After three days of hearings examining the Jan. 6 riot at the U.S. Capitol, a new poll found that a majority of Americans say that former President Donald Trump should face charges for his role in the insurrection.
The new ABC News/Ipsos survey, published on Sunday, found that 58% of respondents believe that the former President should be charged with a crime for his role in the Jan. 6 attack, up from 52% in an ABC News/Washington Post poll from earlier this year.
The poll comes as the House Select Committee continues to hold its public hearings investigating the deadly Jan. 6 insurrection, with the next hearing set for Tuesday.
The poll surveyed 545 adults after the third day of hearings, which detailed how Trump turned his supporters against the then-Vice President, Mike Pence. Among those surveyed, 28% were Democrats, 26% were Republicans and 40% were independents.
The results of the survey are mostly divided along party lines, with more than 90% of Democrats saying that Trump bears a “great deal” or “good amount” of responsibility for the attack on the capital, compared with only 21% of republicans.
More than 60% of independents polled say that the former president should be charged.
The survey comes amid multiple reports in recent weeks that the panel is split over whether or not to make a criminal referral to the Department of Justice. Earlier this month, members of the panel said that they have collected enough evidence for the department to consider an indictment.
The panel’s chairman, Rep. Bennie Thompson, D-Miss., made waves last week when he told reporters that making a criminal referral is “not our job.”
“Our job is to look at the facts and the circumstances around January 6th, what caused it, and make recommendations after that,” he said.
Minutes later, vice chair Liz Cheney, R-Wyo., took to Twitter to say that the panel “has not issued a conclusion regarding potential criminal referrals. We will announce a decision on that at an appropriate time.”

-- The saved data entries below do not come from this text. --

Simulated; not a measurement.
{"material": "ZrO2 with Mg on 3.12% of the cation sites and compensating vacancies on 1.56% of the O sites, as a (111) film at +3% biaxial strain", "series": ["Fluorite oxides with 1 Mg on cation sites and 1 anion vacancy, in a cell of 32 formula units, as a (111) film at +3% strain: the host changes", "ZrO2 with 1 X on cation sites and 1 anion vacancy, in a cell of 32 formula units, as a (111) film at +3% strain: the element X changes", "ZrO2 with 1 Mg on cation sites and 1 anion vacancy, in a cell of 32 formula units, as a (111) film: the strain changes"], "method": "Plane-wave PAW DFT in our DFT code, with static nuclei, in a neutral periodic cell of 32 formula units, Zr31MgO63. Structures were searched with the learned potential PET-MAD, which also proposed the steps, and relaxed on r²SCAN+rVV10's forces at the k-point (¼, ¼, ¼). Values in r²SCAN, PBEsol and LDA are each relaxed again in that functional, on its own lattice, and HSE06's are single points on the r²SCAN+rVV10 structures. Energies, gaps and charges are taken on four k-points that include Γ, after a search for lower electronic states, which also tries spin in the main method, and in the others if the gap is narrow. A gap is between the last filled and the first empty level there, a defect's included. The smooth cutoff is centred at 570 eV, or 510 eV in HSE06. The film is a bulk cell with no surfaces, whose plane is held at this strain from the same composition's stress-free polar phase (positive is tensile). It can stretch and shear out of that plane. The polar phase's long axis is a, its polar and spacer layers alternate along b, and its polar axis is c. Space groups are those of the pure oxides. The starting state was tested for a plateau by relaxing its atoms further, towards 0.001 eV/Å, and then its cell if they moved, and any fall of over 0.5 meV per formula unit was kept. The reversed states and any minimum on a route weren't tested so. The cations are in one fixed quasi-random arrangement. Coordinations are Hoppe's effective ones, with their weighted bond lengths. The dopants' and vacancies' sites aren't searched again in the reversed state, so it can differ in energy. Uniform reversal is a climbing elastic band on which the rows of anions along c are held in step, as is the ions' net shift along a and b. The atoms are otherwise free. A barrier is its top over the starting state. That top wasn't tested for a second unstable direction, so a lower way may lie beside it. The polarisation is half the charge that a reversal moves along c, by Berry phases. Those phases, and the images' and the reversed state's energies, are at (¼, ¼, ¼). The steepest slope is the field along c at which the band's own path would run downhill throughout. Nothing is relaxed in a field, so it only estimates the intrinsic coercive field. Real films switch by nuclei and moving walls, at lower fields. The free path holds no atoms, and its barrier depends on the cell's size. It was searched with PET-MAD, on which its way between the saddles rests. The other methods have only the saddle that is highest in the main one.", "known_errors": ["The checks against measurements give mean differences, for r²SCAN+rVV10 unless another method is named. Our marks were set beforehand. A value's is in brackets, and changes between compositions or stresses have to be within 50% of their size, with 80% going the right way.", "The polarisation by the tetragonal route, against spontaneous ones inferred from Y-doped HfO2 films: 12% off on 3 values (mark 20%). This met our marks.", "That polarisation, against √3 times the remanent one of (111) HfO2 films with Ce, Y or Zr: 2.1 times as large on 5 values (mark 20%); the changes are 46% off; 2 of 2 go the right way. This missed our marks. A remanent value counts only the part of a film that is polar and switches.", "The steepest slope of a uniform reversal's energy against its polarisation, on the route where it's least, against the coercive fields along c of (111) HfO2 films with Ce, Y or Zr: 7.7 times as large on 5 values (mark 50%). This missed our marks. Films switch by nuclei and moving walls.", "Barriers have no measured values. Other dopants weren't checked, nor the effects of vacancies or strain.", "VASP's r²SCAN+rVV10 differs by 4% on 22 barriers (of 74 meV per formula unit on average).", "In undoped crystals, on 24 barriers (of 106 meV per formula unit on average), the differences from the RPA are 5% for r²SCAN+rVV10, 7% for r²SCAN, 5% for PBEsol, 9% for LDA and 12% for HSE06.", "In 49 random cases, a repeat from another seed changed the uniform barriers by 1.5% on average, and 36 meV per formula unit at most (and 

19.59], [-4.18, 2.96, 19.59], [-2.09, 2.96, 21.68], [-4.18, 4.43, 21.68], [2.09, 5.91, 21.68], [0.01, 5.93, 23.77], [-2.08, 1.48, 23.76], [-4.17, 2.96, 23.77], [-2.08, 2.97, 25.89], [-4.21, 4.43, 25.86], [2.15, 5.91, 25.84], [0.02, 5.98, 27.8], [-2.04, 1.53, 27.9], [-4.24, 3.02, 28.02], [-2.79, 7.38, 50.68], [-4.29, 6.09, 50.43], [1.23, 3.88, 49.76], [-0.37, 4.96, 49.82], [-3.16, 4.93, 49.39], [-1.8, 7.44, 49.63], [0.57, 2.58, 48.46], [2.21, 5.02, 48.49], [-7.8, 5.67, 48.24], [-1.6, 5.77, 48.53], [-3.65, 9.35, 48.45], [-5.29, 6.8, 48.84], [-1.54, 1.43, 47.5], [-0.14, 6.52, 47.35], [-1.66, 4.27, 47.22], [-2.77, 6.67, 47.15], [-4.34, 7.91, 47.34], [1.64, 5.84, 46.76], [-0.41, 2.83, 46.72], [-4.83, 3.74, 46.38], [-6.43, 4.94, 46.36], [3.43, 5.11, 46.18], [0.85, 1.39, 46.18], [0.76, 4.25, 46.01], [-1.4, 8.41, 45.04], [-3.89, 4.81, 45.02], [-1.41, 5.74, 45.05], [-7.65, 5.74, 44.98], [-1.32, 3.03, 44.97], [1.14, 6.65, 45.02], [-3.47, 7.21, 44.05], [-6.19, 6.37, 43.84], [-3.59, 10.05, 43.84], [-0.45, 0.66, 43.63], [-2.08, 1.8, 43.62], [-4.41, 5.66, 43.29], [-2.32, 8.61, 43.3], [1.62, 3.61, 42.97], [-0.01, 4.75, 42.96], [-2.63, 4.95, 42.75], [-1.05, 7.17, 42.75], [-5.34, 4.1, 42.54], [0.92, 2.35, 41.61], [2.59, 4.67, 41.61], [-7.43, 5.58, 41.58], [-1.16, 5.58, 41.58], [-3.25, 8.8, 41.56], [-4.9, 6.48, 41.56], [-1.16, 1.14, 40.63], [0.31, 6.2, 40.41], [-1.28, 3.98, 40.41], [-2.32, 6.41, 40.21], [-3.95, 7.55, 40.19], [2.09, 5.5, 39.87], [-0.0, 2.54, 39.87], [-4.42, 3.44, 39.55], [-6.05, 4.59, 39.53], [-4.49, 10.7, 39.33], [-7.09, 7.01, 39.33], [1.16, 3.94, 39.12], [-0.94, 8.1, 38.19], [-3.45, 4.51, 38.18], [-0.93, 5.42, 38.16], [-7.2, 5.42, 38.16], [-0.93, 2.73, 38.13], [1.59, 6.31, 38.13], [-3.02, 6.89, 37.21], [-5.73, 6.04, 36.99], [-3.14, 9.73, 36.99], [0.0, 0.34, 36.79], [-1.63, 1.48, 36.77], [-3.95, 5.33, 36.45], [-1.86, 8.29, 36.45], [2.08, 3.28, 36.13], [0.45, 4.42, 36.11], [-2.17, 4.63, 35.91], [-0.59, 6.85, 35.91], [-4.88, 3.78, 35.7], [1.44, 2.04, 34.73], [3.04, 4.38, 34.75], [-6.97, 5.27, 34.68], [-0.72, 5.26, 34.74], [-2.74, 8.49, 34.68], [-4.49, 6.14, 34.75], [-0.67, 0.88, 33.76], [0.75, 5.9, 33.63], [-0.79, 3.66, 33.58], [-1.98, 6.01, 33.35], [-3.59, 7.24, 33.4], [2.57, 5.23, 33.01], [0.51, 2.27, 32.99], [-4.12, 3.02, 32.57], [-5.35, 4.56, 32.31], [-3.97, 10.54, 32.43], [-6.58, 6.82, 32.38], [1.62, 3.72, 32.24], [-0.74, 7.63, 31.28], [-2.74, 3.4, 31.18], [-0.53, 5.06, 31.4], [-6.74, 5.34, 31.07], [-0.32, 2.44, 31.21], [1.84, 6.18, 31.41], [-5.59, 6.21, 29.58], [-2.53, 9.64, 30.04], [-8.3, 5.85, 29.93], [-1.91, 1.78, 30.26], [-2.6, 7.71, 30.34], [-1.31, 5.83, 29.23]], "largest_force_eV_per_A": 0.05}, "notes_on_the_results": {"warnings": ["Alone, the slab of NbFeSb has states deep in its gap, as a face that isn't fully reconstructed does. Its bare levels, the dipole and the work may therefore be far from a real surface's, and so may the line-up where the crystals hardly bond.", "Alone, the slab of LaSb₅O₁₂ has states deep in its gap, as a face that isn't fully reconstructed does. Its bare levels, the dipole and the work may therefore be far from a real surface's, and so may the line-up where the crystals hardly bond.", "The joined cell has next to no gap in r²SCAN, so the offsets depend on how the states there are filled.", "The joined cell has rearranged, moving an atom of O in LaSb₅O₁₂ by 3.7 Å, and another search could end elsewhere.", "The crystals have begun to react or mix, and the values include that. These atoms have lost at least half of their shortest bonds to their own crystal, and are bonded to the other: 1 O of LaSb₅O₁₂ (from Sb to Nb).", "Alone, the slab of LaSb₅O₁₂ has rearranged, moving an atom of O by 2.9 Å. Its bare levels are that slab's, and the work is measured against it."]}, "run_times": ["structure search with the learned potential PET-MAD and D3 (207 atoms): 807 s on 16 vCPUs (AMD EPYC).", "r²SCAN+rVV10 potentials and edges of a bulk crystal in our DFT code, 2 runs (3 to 18 atoms): 3 to 7 s each on 16 vCPUs (AMD EPYC).", "HSE06 band edges of a bulk crystal in our DFT code, 2 runs (3 to 18 atoms): 11 to 17 s each on 16 vCPUs (AMD EPYC).", "r²SCAN+rVV10 relaxation of a slab in our DFT code, 3 runs (99 to 207 atoms): 192 to 2,110 s each on 16 vCPUs (Intel Xeon).", "r²SCAN+rVV10 single point of a slab in our DFT code, 3 runs (99 to 207 atoms): 103 to 421 s each on 16 vCPUs (Intel Xeon)."]}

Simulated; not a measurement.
{"material": "amorphous SiO₂/largely crystalline HfO₂ with an oxide layer of 50% Gd and 50% Sm", "family": "dipole layers between amorphous silica and largely crystalline hafnia", "design": {"dopant": "Sm", "codopant": "Gd", "share": 50}, "added_cations_1e14_per_cm2": {"Gd": 3.63, "Sm": 3.63}, "method": "Learned potentials made this structure. NEP89 quenched the two films, and PET-MAD relaxed them, and then, with every mass set to 25 u, melted the middle of the stack at 5000 K, held it at 3200 K for 4.5 ps, cooled it to 1400 K in 9 ps and then to 100 K, and relaxed it. r²SCAN in VASP at 420 eV (PAW, Γ point, dipole correction) then relaxed it for up to 12 steps, towards 0.12 eV/Å. Atoms tagged 0 stayed where the potentials put them, and those tagged 2 moved as one body. A threshold shift is the vacuum step of a blank, which is the same stack with a layer of HfO₂, less this stack's. The learned potential is poor for open 4f shells, so it melted Y in place of Gd, and only the DFT relaxation tells the two apart. There Gd is trivalent, with its 4f electrons held in the core, so their levels are left out of the gap. The learned potential is poor for open 4f shells, so it melted Y in place of Sm, and only the DFT relaxation tells the two apart. There Sm is trivalent, with its 4f electrons held in the core, so their levels are left out of the gap. Our DFT code has no PAW file of Eu, Gd or Yb with 4f in the core, so VASP calculated these cells. The undoped ones are our DFT code's.", "check_against_measurements": "This method missed its check: for six elements, differences between mean shifts were 0.32 V off, where 0.25 was allowed and predicting no change gives 0.44. That supports a large change's direction, and not its size. The other quantities are unchecked. Measured with Gd alone, in other stacks: about −0.35 V from a cap of unknown dose, though +0.11 V without the gate's silicon overlayer (Caraveo-Frescas et al., Applied Physics Letters, 2012). No measured shift was compared for Sm.", "limits": "There is no silicon channel, gate metal or fixed charge, and the layer was put at the interface by hand. The potentials have no explicit long-range electrostatics. PET-MAD's energies favour large dipoles more than r²SCAN's do, so it probably exaggerates differences between layers. The slab's free faces can set its gap. The melt's height is fixed by an assumed volume for each oxide, which the added thickness mostly repeats.", "note": "This is one small glass. Its step scatters from glass to glass by 0.6 to 1.2 V, depending on the layer, so only the mean of many is a prediction. A state's shares are of its weight inside VASP's PAW spheres, and another division would give other shares.", "caution": "Some of these results are doubtful; see the notes after them.", "zero_of_the_shifts": "The blank only adds HfO₂ to HfO₂, which should shift nothing, yet its vacuum step lies 0.26 ± 0.05 V from that of the stack with no layer, for an unknown cause. So the zero of these shifts is unsure by about that much, and those from the blank were mostly more negative than the measured ones.", "threshold_shift_of_all_cells_V": {"mean": -0.564, "standard_error": 0.083, "cells": 127, "mean_from_the_stack_with_no_layer": -0.296}, "r2SCAN": {"vacuum_step_hafnia_less_silica_eV": -1.833, "slab_gap_eV": 3.362, "highest_filled_state_shares": {"Si": 0.01, "O": 0.96, "Hf": 0.01, "Gd": 0.01, "Sm": 0.02}, "lowest_empty_state_shares": {"Si": 0.0, "O": 0.15, "Hf": 0.85, "Gd": 0.0, "Sm": 0.0}, "threshold_shift_V": -0.188, "largest_force_left_eV_per_angstrom": 0.545, "dopants": {"Gd": {"effective_coordination_number": 5.03, "oxygen_bond_angstrom": 2.282, "share_of_its_oxygens_on_Si": 0.53, "share_of_its_oxygens_on_Hf": 0.41}, "Sm": {"effective_coordination_number": 4.93, "oxygen_bond_angstrom": 2.305, "share_of_its_oxygens_on_Si": 0.62, "share_of_its_oxygens_on_Hf": 0.25}}, "Si_O_Si_bridges": 41, "oxygens_on_one_Si": 14, "O_O_bonds": 0}, "structure_from_the_learned_potentials": {"cell_angstrom": [10.5, 10.5, 29.0], "elements": "Si O O Si O O Si O O O O O O O O O O O Si Si O Si O O O O Si Si O O Si O O Si Si O Si O Si Si O O O O Si Si O O O O O O O Si Si O O O Si Si Si O O Si O O O Si O O O Si O Hf Hf O Hf O O O Hf O O Hf O O O O O O Hf Hf Hf O O O O Hf O Hf Hf O O Hf Hf O O Hf O Hf Hf O Hf O Hf O Hf O O O O O Hf O O Hf O O O Hf O O O O O O O O O O O Hf O Hf O O Gd Gd O Sm O O Sm O Gd Gd O Sm O O O O Sm O", "tags": "11011001011100100110111101100100010001010000011110010010001101101000101011122212211221222112121122221112122112222112111122112212112121122122111211111111111111111111", "positions_angstrom": [[4.369, 9.737, 11.491], [3.721, 6.653, 9.669], [6.627, 9.704, 5.29], [9.848, 0.949, 10.962], [7.512, 4.322, 12.746], [6.718, 4.893, 7.484], [4.509, 2.993, 8.198], [5.9, 2.876, 8.973], [7.6, 8.615, 7.582], [0.1, 1.088, 12.363], [5.365, 5.657, 11.481], [7.02, 9.731, 9.817], [5.556, 5.339, 5.147], [1.045, 4.351, 5.808], [3.962, 9.952, 9.871], [8.348, 3.036, 8.148], [1.243, 9.675, 5.421], [7.318, 4.486, 10.219], [9.144, 0.776, 15.417], [0.204, 8.68, 6.198], [4.832, 8.163, 11.519], [7.185, 10.237, 11.364], [3.41, 9.848, 12.782], [0.91, 7.608, 10.103], [4.457, 6.346, 7.267], [8.231, 0.979, 11.274], [5.091, 6.954, 10.519], [7.862, 9.688, 6.367], [9.864, 2.401, 6.111], [0.295, 4.962, 10.135], [4.021, 10.445, 8.307], [7.293, 3.114, 5.699], [2.915, 6.08, 5.174], [0.723, 3.394, 9.752], [3.371, 5.82, 8.33], [4.822, 3.277, 6.618], [7.117, 3.914, 8.728], [8.962, 7.908, 9.574], [1.555, 5.878, 6.064], [6.37, 4.331, 11.563], [3.652, 4.265, 8.747], [3.831, 10.454, 5.187], [1.917, 5.953, 7.645], [3.85, 1.557, 8.396], [6.113, 4.17, 6.146], [0.705, 6.284, 11.049], [6.359, 7.207, 9.535], [10.22, 6.689, 12.311], [5.679, 0.177, 11.784], [1.891, 1.73, 6.04], [5.171, 9.845, 7.325], [2.023, 3.027, 10.613], [8.015, 0.734, 6.856], [0.844, 2.901, 6.544], [7.886, 5.075, 14.133], [9.223, 9.119, 5.689], [2.683, 10.059, 7.472], [0.941, 3.118, 8.158], [10.394, 8.668, 9.378], [7.457, 8.343, 9.15], [2.395, 0.167, 5.985], [9.489, 4.841, 14.34], [7.388, 6.615, 14.115], [8.362, 2.306, 6.677], [10.309, 10.131, 10.098], [4.749, 7.971, 5.268], [0.517, 7.113, 5.806], [4.431, 6.442, 5.653], [7.771, 9.065, 12.274], [0.293, 8.938, 7.805], [10.04, 2.373, 10.188], [5.069, 9.499, 5.726], [8.055, 8.744, 18.936], [6.394, 2.225, 19.661], [9.173, 0.163, 18.597], [3.761, 9.151, 22.033], [4.878, 7.403, 22.322], [6.243, 0.4, 23.795], [8.367, 0.548, 16.831], [3.759, 5.656, 22.034], [4.876, 0.402, 22.32], [7.453, 2.974, 17.92], [4.13, 3.458, 16.184], [7.542, 9.145, 23.423], [3.761, 2.154, 22.032], [10.449, 7.363, 20.112], [9.011, 5.649, 22.034], [6.287, 2.146, 21.836], [8.686, 0.396, 23.845], [7.66, 3.904, 20.188], [9.352, 7.383, 18.099], [2.293, 9.15, 23.427], [1.344, 5.65, 19.668], [3.437, 3.904, 23.846], [2.646, 8.982, 17.979], [5.059, 3.894, 20.02], [8.686, 3.894, 23.844], [4.876, 3.904, 22.32], [8.691, 7.398, 23.851], [7.538, 2.145, 23.421], [3.728, 0.315, 18.123], [8.165, 1.899, 14.689], [2.381, 0.393, 19.673], [2.29, 2.152, 23.422], [3.903, 7.397, 18.172], [0.994, 3.902, 23.796], [9.012, 9.145, 22.033], [1.353, 9.044, 19.684], [10.411, 5.534, 18.146], [10.13, 7.397, 22.325], [10.126, 3.897, 22.321], [1.041, 9.14, 21.843], [7.541, 5.646, 23.423], [5.113, 1.945, 18.067], [6.338, 9.347, 19.756], [3.442, 7.404, 23.853], [1.212, 2.14, 19.667], [7.877, 5.904, 18.486], [5.271, 5.574, 18.016], [4.539, 7.551, 16.196], [6.289, 9.144, 21.839], [6.249, 7.398, 23.796], [3.792, 3.912, 18.149], [2.383, 3.852, 19.773], [6.244, 3.9, 23.794], [2.29, 5.652, 23.426], [10.442, 0.315, 20.224], [1.037, 2.146, 21.838], [5.164, 9.293, 18.17], [9.054, 3.998, 18.709], [6.288, 5.647, 21.838], [1.597, 7.64, 14.73], [1.039, 5.646, 21.84], [10.406, 3.947, 20.23], [7.033, 4.517, 15.434], [3.436, 0.403, 23.845], [9.01, 2.145, 22.03], [3.417, 0.339, 16.063], [0.999, 7.397, 23.801], [0.995, 0.402, 23.796], [2.411, 2.224, 17.869], [6.366, 5.504, 19.742], [5.403, 7.391, 20.018], [10.126, 0.396, 22.321], [2.711, 5.663, 17.992], [10.061, 2.152, 18.441], [6.413, 2.543, 16.112], [3.238, 8.919, 14.807], [10.494, 9.147, 18.135], [3.222, 3.909, 12.003], [5.282, 3.218, 11.902], [2.031, 5.796, 11.927], [6.576, 6.56, 16.271], [5.09, 0.473, 20.196], [10.028, 2.703, 13.562], [2.323, 2.197, 15.648], [8.569, 7.476, 16.336], [8.967, 8.136, 13.668], [1.78, 3.593, 13.873], [2.536, 7.346, 19.893], [0.107, 1.618, 15.426], [9.375, 9.898, 14.687], [1.023, 5.816, 13.95], [7.588, 0.596, 19.738]]}, "structure_after_r2SCAN": {"cell_angstrom": [10.5, 10.5, 29.0], "elements": "Si O O Si O O Si O O O O O O O O O O O Si Si O Si O O O O Si Si O O Si O O Si Si O Si O Si Si O O O O Si Si O O O O O O O Si Si O O O Si Si Si O O Si O O O Si O O O Si O Hf Hf O Hf O O O Hf O O Hf O O O O O O Hf Hf Hf O O O O Hf O Hf Hf O O Hf Hf O O Hf O Hf Hf O Hf O Hf O Hf O O O O O Hf O O Hf O O O Hf O O O O O O O O O O O Hf O Hf O O Gd Gd O Sm O O Sm O Gd Gd O Sm O O O O Sm O", "tags": "11011001011100100110111101100100010001010000011110010010001101101000101011122212211221222112121122221112122112222112111122112212112121122122111211111111111111111111", "positions_angstrom": [[4.381, 9.793, 11.428], [3.772, 6.618, 9.686], [6.627, 9.704, 5.29], [9.805, 1.029, 10.898], [7.906, 4.538, 12.566], [6.718, 4.893, 7.484], [4.509, 2.993, 8.198], [5.878, 2.916, 9.023], [7.6, 8.615, 7.582], [-0.064, 1.042, 12.366], [5.499, 5.722, 11.467], [6.988, 9.764, 9.815], [5.556, 5.339, 5.147], [1.045, 4.351, 5.808], [3.974, 9.92, 9.83], [8.348, 3.036, 8.148], [1.243, 9.675, 5.421], [7.402, 4.541, 10.162], [9.141, 1.329, 15.029], [0.204, 8.68, 6.198], [4.882, 8.226, 11.517], [7.189, 10.426, 11.298], [3.302, 9.977, 12.595], [0.968, 7.755, 10.111], [4.457, 6.346, 7.267], [8.172, 1.196, 10.98], [5.14, 7.01, 10.516], [7.862, 9.688, 6.367], [9.864, 2.401, 6.111], [0.644, 5.034, 10.134], [4.021, 10.445, 8.307], [7.293, 3.114, 5.699], [2.915, 6.08, 5.174], [0.89, 3.429, 9.748], [3.371, 5.82, 8.33], [4.822, 3.277, 6.618], [7.117, 3.914, 8.728], [8.982, 8.003, 9.619], [1.555, 5.878, 6.064], [6.585, 4.45, 11.578], [3.652, 4.265, 8.747], [3.831, 10.454, 5.187], [1.917, 5.953, 7.645], [3.85, 1.557, 8.396], [6.113, 4.17, 6.146], [0.915, 6.405, 11.044], [6.384, 7.247, 9.513], [10.335, 6.598, 12.246], [5.656, 0.279, 11.732], [1.891, 1.73, 6.04], [5.171, 9.845, 7.325], [2.187, 2.912, 10.519], [8.015, 0.734, 6.856], [0.844, 2.901, 6.544], [8.095, 5.397, 13.948], [9.223, 9.119, 5.689], [2.683, 10.059, 7.472], [0.941, 3.118, 8.158], [10.409, 8.754, 9.374], [7.474, 8.393, 9.156], [2.395, 0.167, 5.985], [9.62, 5.087, 14.415], [7.611, 6.913, 13.712], [8.362, 2.306, 6.677], [10.304, 10.276, 9.977], [4.749, 7.971, 5.268], [0.517, 7.113, 5.806], [4.431, 6.442, 5.653], [7.925, 9.448, 12.302], [0.293, 8.938, 7.805], [10.125, 2.599, 10.389], [5.069, 9.499, 5.726], [8.055, 9.256, 18.387], [6.4, 2.741, 19.11], [9.139, 0.649, 18.046], [3.775, 9.645, 21.461], [4.892, 7.897, 21.75], [6.257, 0.894, 23.222], [8.182, 1.258, 16.392], [3.774, 6.15, 21.461], [4.89, 0.896, 21.747], [7.388, 3.526, 17.438], [3.909, 4.039, 15.678], [7.556, 9.639, 22.85], [3.775, 2.648, 21.459], [10.423, 7.854, 19.566], [9.025, 6.143, 21.461], [6.302, 2.64, 21.263], [8.7, 0.89, 23.272], [7.673, 4.402, 19.667], [9.357, 7.873, 17.602], [2.307, 9.644, 22.854], [1.316, 6.123, 19.118], [3.451, 4.398, 23.273], [2.642, 9.477, 17.471], [5.067, 4.37, 19.504], [8.7, 4.388, 23.271], [4.89, 4.398, 21.747], [8.705, 7.892, 23.278], [7.552, 2.639, 22.848], [3.755, 0.808, 17.702], [8.155, 2.253, 14.099], [2.355, 0.86, 19.197], [2.304, 2.646, 22.849], [3.867, 7.854, 17.74], [1.008, 4.396, 23.223], [9.027, 9.639, 21.461], [1.332, 9.552, 19.135], [10.397, 6.024, 17.597], [10.144, 7.891, 21.753], [10.14, 4.391, 21.748], [1.056, 9.635, 21.27], [7.555, 6.14, 22.85], [5.076, 2.469, 17.542], [6.344, 9.832, 19.198], [3.456, 7.898, 23.28], [1.188, 2.628, 19.13], [7.872, 6.43, 17.98], [5.208, 6.061, 17.536], [4.317, 7.94, 15.726], [6.303, 9.638, 21.266], [6.263, 7.892, 23.224], [3.76, 4.393, 17.627], [2.358, 4.351, 19.237], [6.258, 4.394, 23.222], [2.304, 6.146, 22.853], [10.405, 0.802, 19.66], [1.052, 2.64, 21.265], [5.167, 9.733, 17.627], [9.034, 4.492, 18.159], [6.303, 6.141, 21.265], [1.124, 8.154, 14.486], [1.053, 6.14, 21.268], [10.398, 4.455, 19.671], [6.99, 4.918, 15.086], [3.451, 0.897, 23.272], [9.024, 2.639, 21.458], [3.461, 0.812, 15.67], [1.013, 7.891, 23.228], [1.009, 0.896, 23.223], [2.413, 2.653, 17.442], [6.367, 5.974, 19.202], [5.393, 7.874, 19.492], [10.141, 0.89, 21.748], [2.658, 6.157, 17.48], [10.03, 2.645, 17.929], [6.459, 2.858, 15.575], [2.925, 9.329, 14.652], [10.479, 9.645, 17.606], [3.421, 4.107, 11.779], [5.569, 3.34, 12.095], [2.281, 6.121, 11.924], [6.497, 7.097, 15.722], [5.073, 0.943, 19.615], [9.989, 3.128, 12.915], [2.234, 2.555, 15.2], [8.568, 8.023, 15.862], [9.384, 8.518, 13.636], [1.767, 3.764, 13.391], [2.498, 7.837, 19.368], [0.013, 2.246, 15.046], [9.544, 10.348, 14.748], [1.195, 6.01, 14.018], [7.56, 1.084, 19.18]]}, "notes_on_the_results": {"known_limit": "Where our DFT code holds a lanthanide's 4f shell in the core, it uses pslibrary's PAW files with an added f projector. That projector was set by agreement with VASP, so a repeat in VASP isn't wholly independent. "}, "run_times": ["melt and quench of 2 cells with the learned potential PET-MAD, 64 runs (164 atoms): 3,923 to 6,856 s each on 4 vCPUs (AMD EPYC).", "r²SCAN relaxation in VASP, 127 runs (164 atoms): 1,276 to 7,498 s each on 16 vCPUs (AMD EPYC, Intel Xeon).", "HSE06 single point in VASP, 4 runs (164 atoms): 1,474 to 2,266 s each on 16 vCPUs (AMD EPYC)."]}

In an interview with Spectrum News, Florida Rep. Stephanie Murphy, a member of the panel, said that’s up to the Justice Department to decide.
“My job on the committee is to lay out all of the facts and to provide legislative recommendations,” Murphy said, adding: "The Department of Justice will make their decisions as to whether or not they need to launch criminal investigations ... I'm happy to leave them to do their job and I'm going to focus on mine."
California Rep. Adam Schiff, another member of the panel, echoed similar sentiments in a separate interview with Spectrum News.
“It'll be the Justice Department's job to decide if laws were broken and who should be prosecuted,” the California Democrat said.
“We haven't made a decision,” Schiff said. “We will, I think, when the hearings are over, begin those discussions about whether to make criminal referrals if we do what kind of referrals and against what individuals. So we're going across the bridge when we come to it.
“But it's also I think, important for the public to understand that the Justice Department doesn't sit around waiting for Congress to refer criminal matters,” he continued. “If they believe a crime has been committed, it's their obligation to investigate.”
Though the hearings have already attracted millions of viewers, only 34% of those surveyed said they are following the committee's investigation, with just 9% saying they are following it closely.
Respondents were then asked about the hearing itself and whether the committee was conducting a fair and impartial investigation.
A majority of Democrats in the survey believed the hearings were fair and impartial, compared with only a third of Republicans. Among independents, 63% said the committee is fair and impartial.
Whether the hearings will have an impact on the upcoming midterms is still uncertain, with around half – 51% – of the respondents stating that the hearings have made no difference in how they plan to vote in the upcoming midterm elections.